The architecture of ConvNeXt is as follows:

Hierarchical Stages: - 4 stages with varying depths and dimensions, defined by the depths and dims parameters. - Each stage includes depthwise convolutions, normalization, and activation layers.
Normalization: - Layer normalization applied across the stages.
Drop Path: - Stochastic depth used for regularization, controlled by drop_path.
Classification Head: - A fully connected head for final classification, with num_classes outputs.

Examples¶

Basic Example

import lucid.models as models

# Create ConvNeXt with default 1000 classes
model = models.ConvNeXt(num_classes=1000)

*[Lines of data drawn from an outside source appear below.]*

Computed values

CsHgBrI2(010) surface (space group P21/m), 6.7 Å film / r²SCAN / specific surface energy: 0.1 J/m2
Mo5Pt4(110) surface (space group I4/mmm), 11.8 Å film / MEAM (force field) / specific surface energy: 2.4 J/m2
CsO3Br (space group R3m), (11-20) surface, 12.9 Å film / r²SCAN+D4 / specific surface energy: 0.3 J/m2
Ca2Pd3Sb(10-10) surface (space group P63/mmc), 9.7 Å film / PBEsol / specific surface energy: 1.1 J/m2
Zr4TiZn5(110) surface (space group P4/mmm), 9.2 Å film / PET-OMAD-S (machine-learned potential) / specific surface energy: 1.8 J/m2
Na5InO4(010) surface (space group Pmmn), 7.6 Å film / HSE06 / specific surface energy: 0.7 J/m2
BeP2(001) surface (space group C2/c), 3.7 Å film / HSE06 / specific surface energy: 1.5 J/m2
Mn2Fe4Ni(0001) surface (space group R-3m), 13.9 Å film / MEAM (force field) / specific surface energy: 2.1 J/m2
compound	space group	system	theory	remark	formation enthalpy [eV]
InGa<sub>4</sub>NAs<sub>4</sub>	Cm	neutral In-on-Ga antisite defect (InGa) (site 1 of 4), pure-element reservoirs, 30-atom supercell	HSE06	doubtful: it includes the strain energy of another functional's geometry	0.57
Y<sub>3</sub>Cu<sub>2</sub>In<sub>3</sub>	P31m	neutral In vacancy (VIn), pure-element reservoirs, 24-atom supercell	r2SCAN+SOC	-	2.00
InGa7P8	Amm2	neutral P vacancy (site 3 of 4), 32-atom cell, from the pure elements	PBEsol	-	3.29
NiAuAgIn<sub>2</sub>	P3m1	neutral Ag-on-In antisite defect (AgIn) (next to 3 Ag, 3 Au, 3 In and 2 Ni), pure-element reservoirs, 30-atom supercell	r²SCAN	doubtful	0.57
CsMg<sub>2</sub>Zn<sub>2</sub>As<sub>3</sub>	P-4m2	neutral As vacancy (VAs) (4-fold site), pure-element reservoirs, 32-atom supercell	LDA	doubtful: it includes the strain energy of another functional's geometry	2.28
KNaTiF<sub>6</sub>	P312	neutral Ti self-interstitial (Ti<sub>i</sub>), pure-element reservoirs, 27-atom supercell	SevenNet-l3i5 (machine-learned potential)	-	0.56
PbSnSSe	P2/m	neutral Pb vacancy (VPb) (next to 4 S and 2 Se), pure-element reservoirs, 32-atom supercell	LDA	doubtful	1.46
FrRbMnF<sub>6</sub>	F-43m	neutral Rb-on-Fr antisite defect (RbFr), pure-element reservoirs, 36-atom supercell	PBEsol	-	-0.15
SnSi<sub>2</sub>	P2/m	neutral Sn self-interstitial (Sn<sub>i</sub>), supercell of 24 atoms, under silicon-rich conditions	LDA	doubtful: it includes the strain energy of another functional's geometry	1.54
Hf<sub>4</sub>AuS<sub>8</sub>	I-4m2	neutral Au-on-Hf antisite defect (AuHf), pure-element reservoirs, 26-atom supercell	PET-OMat-S (machine-learned potential)	-	4.57
CoS<sub>2</sub>O<sub>6</sub>F<sub>2</sub>	P-3	neutral S self-interstitial (S<sub>i</sub>), pure-element reservoirs, 33-atom supercell	r²SCAN	doubtful: it includes the strain energy of another functional's geometry	2.28
NiCu	R-3m	neutral H at an interstitial site (H<sub>i</sub>), supercell of 36 atoms, under nickel-rich conditions	r²SCAN	-	0.06
Ga<sub>6</sub>Al<sub>2</sub>N<sub>7</sub>P	P3m1	neutral P-on-N antisite defect (PN) (site 5 of 7), pure-element reservoirs, 48-atom supercell	PET-OMat-S (machine-learned potential)	-	2.25
Au<sub>2</sub>Cu<sub>3</sub>InSn<sub>6</sub>	R-3	neutral Au-on-Cu antisite defect (AuCu) (next to 1 Au, 1 In and 6 Sn), pure-element reservoirs, 24-atom supercell	PET-OMat-S (machine-learned potential)	-	-0.29
CoCrFeO<sub>4</sub>	Imma	neutral Cr vacancy (VCr), pure-element reservoirs, 28-atom supercell	r²SCAN	not the ground state	5.70
HfTa<sub>2</sub>SnSe<sub>8</sub>	P2/m	neutral Ta vacancy (VTa), pure-element reservoirs, 36-atom supercell	rVV10	-	3.76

# Input tensor with shape (1, 3, 224, 224)
input_ = lucid.random.randn(1, 3, 224, 224)

# Perform forward pass
output = model(input_)

print(output.shape)  # Shape: (1, 1000)

Explanation

The model processes the input through hierarchical convolutional stages and outputs logits for 1000 classes.

Custom Configuration

# Create ConvNeXt with custom number of classes and configuration
model = models.ConvNeXt(
    num_classes=10,
    depths=[2, 2, 6, 2],
    dims=[64, 128, 256, 512],
    drop_path=0.1,
    layer_scale_init=1e-5
)

input_ = lucid.random.randn(1, 3, 224, 224)

output = model(input_)
print(output.shape)  # Shape: (1, 10)